ABOUT THIS EXERCISE. Copy out the entire listing, keeping each line exactly as it is.

___ PROVIDED MATERIAL ___

Simulation summary

1. Ge₃As₂ (space group C2/m): DFT (r2SCAN) density 4.58 g/cm³, energy above competing phases 17 meV/atom, cohesive energy 3.51 eV/atom
2. SrV₂O₆ (strontium vanadium oxide) (space group I4/mmm): r2SCAN+rVV10 formation energy -2.65 eV per atom
3. melilite-type Ba₂MgSi₂O₇: DFT (r2SCAN) volume 15.2 Å³ per atom
4. Sr₃SnRuO₇ (strontium tin ruthenium oxide) (space group I4mm): DFT (r2SCAN) (remark: the magnetic order is undecided) largest atomic moment 1.16 μB, magnetisation 0.15 T, size of the spin polarisation at Fermi level 93 %, lead of parallel spins over the best other order 0.0 meV per magnetic atom
5. Ir₂VGa intermetallic (space group I4/mmm): DFT (r2SCAN) formation energy -0.55 eV per atom
6. ZrPb₃ intermetallic (space group Pm3̄m), spin-restricted: DFT (r2SCAN) density 10.97 g/cm³, states at Fermi level 0.918 per eV per atom
7. TlAu(NO2)2 (space group P-1): DFT (r2SCAN) formation energy -0.29 eV per atom
8. corundum-type Ti₂O₃ (space group R3̄c): DFT-PBE density 4.54 g/cm³, energy above competing phases -22 meV/atom, cohesive energy 6.87 eV/atom, states at Fermi level 0.41 per eV per atom; vs experiment: density = 4.6 g/cm³ (hexagonal, theoretical density), cohesive energy = 6.666 eV per atom
9. Fe2SiP (space group Pmn21), no spin: DFT (r2SCAN) formation energy -0.28 eV per atom
10. Si₃B₂O₆(BO₃)₂ (space group C2): DFT-PBE calculated band gap 6.19 eV
11. YNb₄Fe₈ intermetallic (space group P6/mmm): DFT (r2SCAN) magnetic moment 0.00 μB per atom
12. Sc₃Co intermetallic (space group C2/m): DFT-PBEsol formation energy -0.21 eV per atom
13. KAl₉O₁₄ (potassium aluminum oxide) (space group P2₁/c): DFT (r2SCAN) formation energy -3.22 eV per atom
14. BaCoSiO₄ (space group Cc), element: O: r2SCAN+U mean binding energy of O in the voids -0.73 eV per atom, swelling on filling with O -3.2 %, O atoms taken up per formula unit 1
15. Na₂Cd₃Pb intermetallic (space group P6₃/mmc): DFT (r2SCAN) density 6.26 g/cm³, energy above competing phases 29 meV/atom, cohesive energy 1.51 eV/atom, states at Fermi level 0.33 per eV per atom
16. IrCu₃H₆ (iridium copper hydride) (space group P3̄1c): DFT (r2SCAN) magnetic moment 0.00 μB per atom
17. PbHSI (space group C2/m): hybrid DFT (HSE06) calculated band gap 2.62 eV
18. pyrolusite (MnO₂): DFT (r2SCAN) largest atomic moment 2.39 μB, magnetisation 0.00 T, lead of parallel spins over the best other order -59 meV per magnetic atom; vs experiment: ordered moment = 2.34 μB (for Mn)
19. Ta₂Fe₃Si (tantalum iron silicide) (space group P6₃/mmc): DFT (r2SCAN) density 11.71 g/cm³, cohesive energy 6.14 eV/atom, states at Fermi level 0.978 per eV per atom
20. Li₄SmTl₃ intermetallic (space group Ima2): DFT (r2SCAN) (remark: 4f moments left out) magnetic moment 0.00 μB per atom
21. Li₂MnSn intermetallic (space group Fm3̄m): DFT-PBE largest atomic moment 4.00 μB, magnetisation 0.00 T, size of the spin polarisation at Fermi level 0.0 %, lead of parallel spins over the best other order -4 meV per magnetic atom
22. Sc₆Be₁₆Si₇ (scandium beryllium silicide) (space group P6̄): DFT (r2SCAN) volume 12.7 Å³ per atom
23. K₂CuF₅ (potassium copper fluoride) (space group P4/mmm), element: F, temperature: 600, vacancies: 2: PET-OMat, by classical dynamics activation energy of F's diffusion with 2% of its sites empty, in dynamics under a universal potential 0.47 eV
24. K₂MnAuF₈ (potassium manganese gold fluoride) (space group C2/m): HSE06+D3 volume 15.7 Å³ per atom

___

RESULT OF THIS TASK.
Simulation summary

1. Ge₃As₂ (space group C2/m): DFT (r2SCAN) density 4.58 g/cm³, energy above competing phases 17 meV/atom, cohesive energy 3.51 eV/atom
2. SrV₂O₆ (strontium vanadium oxide) (space group I4/mmm): r2SCAN+rVV10 formation energy -2.65 eV per atom
3. melilite-type Ba₂MgSi₂O₇: DFT (r2SCAN) volume 15.2 Å³ per atom
4. Sr₃SnRuO₇ (strontium tin ruthenium oxide) (space group I4mm): DFT (r2SCAN) (remark: the magnetic order is undecided) largest atomic moment 1.16 μB, magnetisation 0.15 T, size of the spin polarisation at Fermi level 93 %, lead of parallel spins over the best other order 0.0 meV per magnetic atom
5. Ir₂VGa intermetallic (space group I4/mmm): DFT (r2SCAN) formation energy -0.55 eV per atom
6. ZrPb₃ intermetallic (space group Pm3̄m), spin-restricted: DFT (r2SCAN) density 10.97 g/cm³, states at Fermi level 0.918 per eV per atom
7. TlAu(NO2)2 (space group P-1): DFT (r2SCAN) formation energy -0.29 eV per atom
8. corundum-type Ti₂O₃ (space group R3̄c): DFT-PBE density 4.54 g/cm³, energy above competing phases -22 meV/atom, cohesive energy 6.87 eV/atom, states at Fermi level 0.41 per eV per atom; vs experiment: density = 4.6 g/cm³ (hexagonal, theoretical density), cohesive energy = 6.666 eV per atom
9. Fe2SiP (space group Pmn21), no spin: DFT (r2SCAN) formation energy -0.28 eV per atom
10. Si₃B₂O₆(BO₃)₂ (space group C2): DFT-PBE calculated band gap 6.19 eV
11. YNb₄Fe₈ intermetallic (space group P6/mmm): DFT (r2SCAN) magnetic moment 0.00 μB per atom
12. Sc₃Co intermetallic (space group C2/m): DFT-PBEsol formation energy -0.21 eV per atom
13. KAl₉O₁₄ (potassium aluminum oxide) (space group P2₁/c): DFT (r2SCAN) formation energy -3.22 eV per atom
14. BaCoSiO₄ (space group Cc), element: O: r2SCAN+U mean binding energy of O in the voids -0.73 eV per atom, swelling on filling with O -3.2 %, O atoms taken up per formula unit 1
15. Na₂Cd₃Pb intermetallic (space group P6₃/mmc): DFT (r2SCAN) density 6.26 g/cm³, energy above competing phases 29 meV/atom, cohesive energy 1.51 eV/atom, states at Fermi level 0.33 per eV per atom
16. IrCu₃H₆ (iridium copper hydride) (space group P3̄1c): DFT (r2SCAN) magnetic moment 0.00 μB per atom
17. PbHSI (space group C2/m): hybrid DFT (HSE06) calculated band gap 2.62 eV
18. pyrolusite (MnO₂): DFT (r2SCAN) largest atomic moment 2.39 μB, magnetisation 0.00 T, lead of parallel spins over the best other order -59 meV per magnetic atom; vs experiment: ordered moment = 2.34 μB (for Mn)
19. Ta₂Fe₃Si (tantalum iron silicide) (space group P6₃/mmc): DFT (r2SCAN) density 11.71 g/cm³, cohesive energy 6.14 eV/atom, states at Fermi level 0.978 per eV per atom
20. Li₄SmTl₃ intermetallic (space group Ima2): DFT (r2SCAN) (remark: 4f moments left out) magnetic moment 0.00 μB per atom
21. Li₂MnSn intermetallic (space group Fm3̄m): DFT-PBE largest atomic moment 4.00 μB, magnetisation 0.00 T, size of the spin polarisation at Fermi level 0.0 %, lead of parallel spins over the best other order -4 meV per magnetic atom
22. Sc₆Be₁₆Si₇ (scandium beryllium silicide) (space group P6̄): DFT (r2SCAN) volume 12.7 Å³ per atom
23. K₂CuF₅ (potassium copper fluoride) (space group P4/mmm), element: F, temperature: 600, vacancies: 2: PET-OMat, by classical dynamics activation energy of F's diffusion with 2% of its sites empty, in dynamics under a universal potential 0.47 eV
24. K₂MnAuF₈ (potassium manganese gold fluoride) (space group C2/m): HSE06+D3 volume 15.7 Å³ per atom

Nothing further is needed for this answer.